D.C. Board President To Stay in Education
Saturday, August 30, 2008
D.C. State Board of Education President Robert C. Bobb, who will leave the board at the end of the year, said he plans to stay involved in education issues.
"I believe that I can play a greater role in the larger arena of public education," he said. "That's what I intend to do, and I will absolutely keep my hands in the mix, both locally and nationally."
Although Bobb decided earlier this week not to seek reelection, he said he has few regrets about the work the board has done. Still, Bobb, dressed in a baseball cap, business casual and brown cowboy boots as he talked over coffee, longed for the work he has not been able to do during his almost two years on the board.

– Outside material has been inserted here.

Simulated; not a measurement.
{"formula": "C11H15NO5", "space_group": "P-1", "property": "band gap", "method": {"name": "HSE06, without phonons or spin–orbit coupling, but for the values that name the coupling", "program": "dft", "known_error": ""}, "notes": ["Coordinates of k are in the reciprocal axes of the conventional cell."], "values": {"band_gap_eV": 3.42, "gap_type": "direct", "valence_top_at": "zone-boundary point k = (0, 0, 0.5)", "conduction_bottom_at": "zone-boundary point k = (0, 0, 0.5)", "least_direct_gap_eV": 3.42, "band_gap_with_spin_orbit_eV": 3.42}, "structure": {"cell": {"a": 6.116, "b": 7.098, "c": 13.371, "alpha": 77.8, "beta": 77.42, "gamma": 82.24}, "sites": [["C", "2i", 0.0485, 0.1726, 0.0909], ["C", "2i", 0.0455, 0.2784, 0.4088], ["C", "2i", 0.1397, 0.0283, 0.172], ["C", "2i", 0.1626, 0.2064, 0.9922], ["C", "2i", 0.1597, 0.6521, 0.0687], ["C", "2i", 0.1778, 0.674, 0.627], ["C", "2i", 0.2775, 0.4707, 0.6142], ["C", "2i", 0.2672, 0.6704, 0.7968], ["C", "2i", 0.2823, 0.6837, 0.9729], ["C", "2i", 0.3371, 0.8276, 0.5731], ["C", "2i", 0.4675, 0.8837, 0.2317], ["H", "2i", 0.019, 0.2788, 0.4922], ["H", "2i", 0.1194, 0.1351, 0.3952], ["H", "2i", 0.1631, 0.3843, 0.3662], ["H", "2i", 0.169, 0.3636, 0.664], ["H", "2i", 0.2262, 0.5999, 0.1391], ["H", "2i", 0.2602, 0.9696, 0.5879], ["H", "2i", 0.2912, 0.4576, 0.5331], ["H", "2i", 0.3316, 0.142, 0.9684], ["H", "2i", 0.3715, 0.8311, 0.4892], ["H", "2i", 0.3845, 0.9042, 0.31], ["H", "2i", 0.3573, 0.0868, 0.7837], ["H", "2i", 0.4444, 0.4414, 0.6331], ["H", "2i", 0.4542, 0.7364, 0.2233], ["H", "2i", 0.4636, 0.6618, 0.9565], ["H", "2i", 0.4963, 0.7962, 0.5998], ["O", "2i", 0.0265, 0.9277, 0.2441], ["O", "2i", 0.0738, 0.3141, 0.9114], ["O", "2i", 0.1124, 0.6844, 0.739], ["O", "2i", 0.3645, 0.0216, 0.1558], ["O", "2i", 0.4617, 0.6007, 0.779], ["N", "2i", 0.1773, 0.7465, 0.8858]], "relaxed_in": "r²SCAN+rVV10", "starting_structure": "a measured one from the Crystallography Open Database"}, "ground_state": {"method": "r²SCAN+rVV10", "program": "dft", "energy_above_hull_meV_per_atom": 234, "band_gap_eV": 2.47, "magnetic_order": "none"}, "notes_on_the_results": {"notes": ["Spin–orbit coupling doesn't change the gap in r²SCAN on this structure, and so is taken not to change HSE06's.", "The remaining notes are on the crystal's structure and ground state.", "Its volume ends 5% smaller than in the measured structure from which it began. The calculation leaves out thermal and zero-point expansion."]}, "run_times": {"this_property": ["HSE06 single point with band energies (64 atoms, 24 k-points, bands at 7 k-points): 60 s on 32 vCPUs (Intel Xeon).", "r²SCAN single point, 2 runs (64 atoms): 11 s (24 k-points) and 18 s (90 k-points) on 16 vCPUs.", "r²SCAN single point with band energies, 2 runs (64 atoms, 24 k-points): 16 s (bands at 70 k-points) and 48 s (bands at 110 k-points) on 16 vCPUs.", "r²SCAN+SOC single point with band energies (64 atoms, 24 k-points, with a search for the band edges over many further k-points): 47 s on 16 vCPUs (Intel Xeon).", "Together these used 69 vCPU-minutes.", "Of these, the runs added for a study of the band edges with spin–orbit coupling (methods run: r²SCAN, r²SCAN+SOC) used 37 vCPU-minutes.", "A calculation may also rest on runs that weren't added for it."]}}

"I know that in public education, being on the ground, in the trenches, is in my heart, in my soul, and that's why I ran to be president of the school board," Bobb said.
When Bobb was elected in 2006, he became the high-profile president of a local school board with control over day-to-day operations and the authority to approve the schools budget and hire and fire the superintendent. After Mayor Adrian M. Fenty (D) took over the schools last year and appointed Michelle A. Rhee chancellor, the board's role changed dramatically. Suddenly, Bobb was head of a board with responsibility to establish teaching standards but with little control over daily school life.
Bobb said the transition brought frustrations but left him satisfied with the work the board has accomplished. "It's been an important year," he said.
The board approved new standards for health education, home schooling, teacher quality and special education. But it has had to sit back as Rhee pursued her aggressive reforms. Bobb met Rhee for a meal the day after she became chancellor and had a only few more meetings with her.
"I believe that the chancellor is taking the appropriate approach in turning the entire organization upside down," Bobb said. "We would like to have had a little bit more involvement" in the reforms, especially ones involving the budget.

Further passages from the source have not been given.